With films shown in 4DX format, who is responsible for chosing the environmental effects and their timing?

4DX allows a motion picture presentation to be augmented with environmental effects such as seat motion, wind, rain, fog, lights, and scents along with the standard video and audio. As such, theaters must be specially designed for and equipped with 4DX technology.

I found some info on Wikipedia about films being produced with 4DX motion-enhancement but was not sure if the "Production company" column is just the producer for the film itself.

Do they also choose what effects they want to have if their film is shown in 4DX or are the cinemas creating, adjusting and timing the effects all by themselves?

Is the program/sequence created by CJ 4DPLEX, the cinema or the film producer themselves?


1 Answer 1


In the case of D-Box, the company responsible for maintaining and managing the seats also seems to be responsible for working directly with the film producer to determine which effects go where in each film.

The seating is actually provided under franchise (to the cinema) in the same way that a coca-cola distributor might provide the cinema with a Soda Vending Machine in their lobby. A percentage of the extra cost of each 4DX seat sold goes directly to D-Box and the remainder of the profit goes to the cinema in the usual way.

How do you work with the filmmakers on determining the activity levels and timing of effects? On average, how many movements/effects are chosen? And does any particularly effective film come to mind?

We work with the post-production team of the studio. We only put motion where the movie calls for it. Usually a two-hour film will have about 30 to 40 minutes of motion. We don’t want to distract from the movie, we want to immerse. So when scenes call for action (fight, races, etc.) we put the motion from subtle to intense, depending on the scene.

Generally, our motion coders provide the information as number of MFX events, MFX total time and MFX percentage. But it is hard to say which title that we have completed had the most effects or most diverse mix.
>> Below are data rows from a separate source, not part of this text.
SOGGA gives a neutral Pt vacancy in Pt3Cu5 [R-3m] (32-atom cell, Cu-rich) (remark: doubtful: it includes the strain energy of another functional's geometry) a formation energy of 2.06 eV. GGA-PBEsol predicts that a neutral Sn vacancy in rhombohedral CaSnN2 (calcium tin nitride) [R-3m] (28-atom cell, from the pure elements) has a formation energy of 7.43 eV. SCAN+rVV10 predicts that a neutral Ba vacancy in rhombohedral Pd6Ba2SiAs [R-3m] (30-atom cell, from the pure elements) (remark: doubtful: it includes the strain energy of another functional's geometry) has a formation energy of 3.92 eV. PET-MAD-S 1.6 (machine-learned potential) gives a neutral Pd vacancy in monoclinic Ca-Pd-Au compound CaPdAu [C2/m] (36-atom cell, from the pure elements) a formation energy of 1.74 eV. SevenNet-0 (machine-learned potential) predicts that a neutral Cs vacancy in Cs2AuBi [Cmcm] (32-atom cell, from the pure elements) has a formation energy of 0.69 eV. HSE06 hybrid DFT predicts that a neutral V-on-Ru antisite in TaVMoRu [P4mm] (32-atom cell, from the pure elements) (remark: doubtful: it includes the strain energy of another functional's geometry) has a formation energy of 1.02 eV. r2SCAN meta-GGA gives a neutral S interstitial in SrLaAsS [R3m] (28-atom cell, from the pure elements) a formation energy of 0.52 eV. r2SCAN+SOC predicts that neutral H in an interstitial position in hexagonal Sr-Pd-Ga compound SrPd2Ga [P6_3/mmc] (32-atom cell, from the pure elements) has a formation energy of -0.49 eV. r2SCAN meta-GGA gives a neutral Se vacancy (site 1 of 2) in Cd2SSe [I212121] (32-atom cell, from the pure elements) a formation energy of 3.03 eV. HSE06 hybrid DFT predicts that a neutral Nb vacancy in trigonal VTa4NbC6 (vanadium tantalum niobium carbide) [P3m1] (48-atom cell, from the pure elements) (remark: doubtful: it includes the strain energy of another functional's geometry) has a formation energy of 4.60 eV. SevenNet-0 (machine-learned potential) gives a neutral Sb vacancy (site 6 of 6) in monoclinic Ga5AlSb6 (gallium aluminum antimonide) [Pm] (24-atom cell, from the pure elements) a formation energy of 2.06 eV. HSE06 hybrid DFT predicts that a neutral Ga-on-Ti antisite in tetragonal Ga2Cu2Ni2TiHf [P-4m2] (32-atom cell, from the pure elements) (remark: doubtful: it includes the strain energy of another functional's geometry) has a formation energy of 1.43 eV.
DFT results

| Compound | Symmetry | Case | Theory | Remark | Result | experiment |
|---|---|---|---|---|---|---|
| SiGe3O8 | Immm | - | RPBE | - | me* 0.31 m_e | - |
| YVO4 | I41/amd | - | mBJ | - | theoretical Eg 3.84 eV | band gap 3.8 eV |
| Nowotny–Juza LiZnN | - | external pressure of 5 GPa | DFT (LDA) | - | cell volume per atom 8.9 Å3/atom | LiZnN (F-43m) at ambient pressure: volume 9.67 Å³/atom (diffraction) |
| Cs2AgInCl6 double perovskite | Fm-3m | - | MACE-MPA-0 (machine-learned potential) | - | cell volume per atom 30.6 Å3/atom | volume 28.68 Å³/atom (213 K, diffraction) |
| BNO4 | I-4 | - | DFT-PBEsol | - | bulk modulus B0 121 GPa | - |
| Ti2CGe MAX phase | P63/mmc | - | DFT (LDA) | - | E_form -0.92 eV per atom | - |
| NbIr3 intermetallic | Pm-3m | - | PET-OMAD-S (machine-learned potential) | - | bulk modulus B0 304 GPa | - |
| pyrite-type RhSe2 | - | - | DFT-PBEsol | doubtful | cell volume per atom 17.9 Å3/atom | volume 17.84 Å³/atom (diffraction) |
| yttrium nickel antimonide YNiSb | F-43m | - | PET-OMAD-S (machine-learned potential) | - | mean κ_lat (T = 300 K) 8.286 W/m-K; Tr(κL)/3 at 300 K with zero isotopic mass variance 8.480 W/m-K | thermal conductivity 2.3 W/(m K) (300 K, lattice part) |
| Al | Fm-3m | at 10 GPa | DFT-PBEsol | - | electronic density of states near the Fermi level (within about 0.2 eV) 0.361 states/eV per atom; mean carrier speed at the Fermi energy 14.62 10⁵ m/s; direction-averaged Drude plasma frequency 12.34 eV; directionally averaged resistivity–mean free path product 5.152 10⁻¹⁶ Ω m² | Al (Fm-3m) at ambient pressure: plasma energy 15.2 eV (from fit of measured dielectric function to free-electron model, optical), product of resistivity and mean free path 7.6 10⁻¹⁶ Ω m² (single crystal, by Fuchs' model, residual resistivity against thickness) |
| MgCu2-type BaPd2 | - | - | rev-vdW-DF2 | - | cell volume per atom 22.0 Å3/atom | - |
| ZnIn2 intermetallic | Fm-3m | - | DFT-PBEsol | - | crystal density 7.125 g/cm³; ⟨dNN⟩ 2.816 Å; lattice parameter along the a axis 6.503 Å; Zn-site bond length averaged over the 8 nearest neighbours 2.816 Å | - |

Computed values

r2SCAN+rVV10 run on KInSe2 (I4/mcm) finished: elastic shear modulus = 17 GPa, E = 42 GPa
r2SCAN+rVV10 run on ZrZnBi2 (P2/m) finished: density = 9.97 g/cc, ΔE vs. competing phases = 48 meV/atom, E_coh = 3.45 eV/atom, DOS(E_F) = 0.24 per eV per atom
r2SCAN run on hexagonal Al3NiNb2 (P6_3/mmc) finished: E_f = -0.58 eV/atom
r2SCAN run on orthorhombic VHfAlO6 (Pna2_1), spin polarisation off finished: E_f = -3.13 eV/atom
PBEsol against the same structure run on AlB2-type Ni2Th, compare: structure finished: PBEsol energy above the lower-energy polymorph reported for this attempt = 41 meV/atom
r2SCAN+rVV10 run on rhombohedral SnSrN2 (R-3m) finished: E_f = -0.51 eV/atom
r2SCAN+U run on tetragonal Fe2CuO2F4 (P4_2nm) finished: elastic shear modulus = 41 GPa, E = 111 GPa
r2SCAN+DMFT at 600 K with a fixed double counting, paramagnetic run on cubic AuPd6Fe (Fm-3m), double counting: fixed, bands: r2scan, kelvin: 600 finished: DMFT spectral gap in the paramagnetic state = 0.0 eV, maximum persistent local moment μ_loc (one Cartesian component, paramagnetic DMFT) = 3.23 Bohr magnetons, largest instantaneous local magnetic moment along one axis from DMFT = 3.32 Bohr magnetons
r2SCAN+DMFT on the frontier bands at 600 K, paramagnetic run on monoclinic NbK2Se3 (C2/m), bands: r2scan, kelvin: 600 finished: persistent local magnetic moment along one axis in the paramagnetic state (frontier-band DMFT) = 1 Bohr magnetons
r2SCAN+rVV10 run on triclinic Sc2Ni2Te5 (P-1) finished: average volume per atom = 26.1 A^3/atom
r2SCAN+U run on Fe2O3 (R-3) finished: density = 4.98 g/cc, ΔE vs. competing phases = 85 meV/atom; vs observed: Fe2O3 (R-3c): density = 5.1 g/cm³ (293 K)
r2SCAN run on CaMgMo2N4 (P-3m1) finished: magnetization M = 0.00 Bohr magnetons per atom
r2SCAN run on CuPtSc2O6 (C2/m) finished: magnetization M = 0.00 Bohr magnetons per atom
r2SCAN run on tetragonal MnHgS2 (I-42d) finished: average volume per atom = 23.5 A^3/atom
DD-r2SCANH run on β-B2O3 (Cmc21) finished: computed band gap = 12.95 eV; vs observed: B2O3 (amorphous): optical gap = 7.2 eV (UV absorption edge)
r2SCAN run on orthorhombic MnPr2TlTe5 (Pbam) (remark: 4f moments left out; the magnetic order is undecided) finished: maximum local moment m_max = 4.02 Bohr magnetons, saturation magnetization = 0.15 T, magnitude of the spin polarisation of the Fermi-level density of states = 100 %, energy gain of the FM state over the most stable alternative spin configuration = 2 meV per magnetic atom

But it is safe to say that classic chase scenes, gunshots, fight scenes, explosions, natural disasters such as earthquakes, tornados, storms, etc. all lend themselves for fantastic possible MFXs.

Since only blockbuster films merit a 4DX production, I'd imagine that it's the marketing people at Marvel, Sony, Disney, etc. who liaise with the 4DX provider rather than anyone who was involved in the day-to-day making of the film (e.g. the Director / Screenwriter, etc).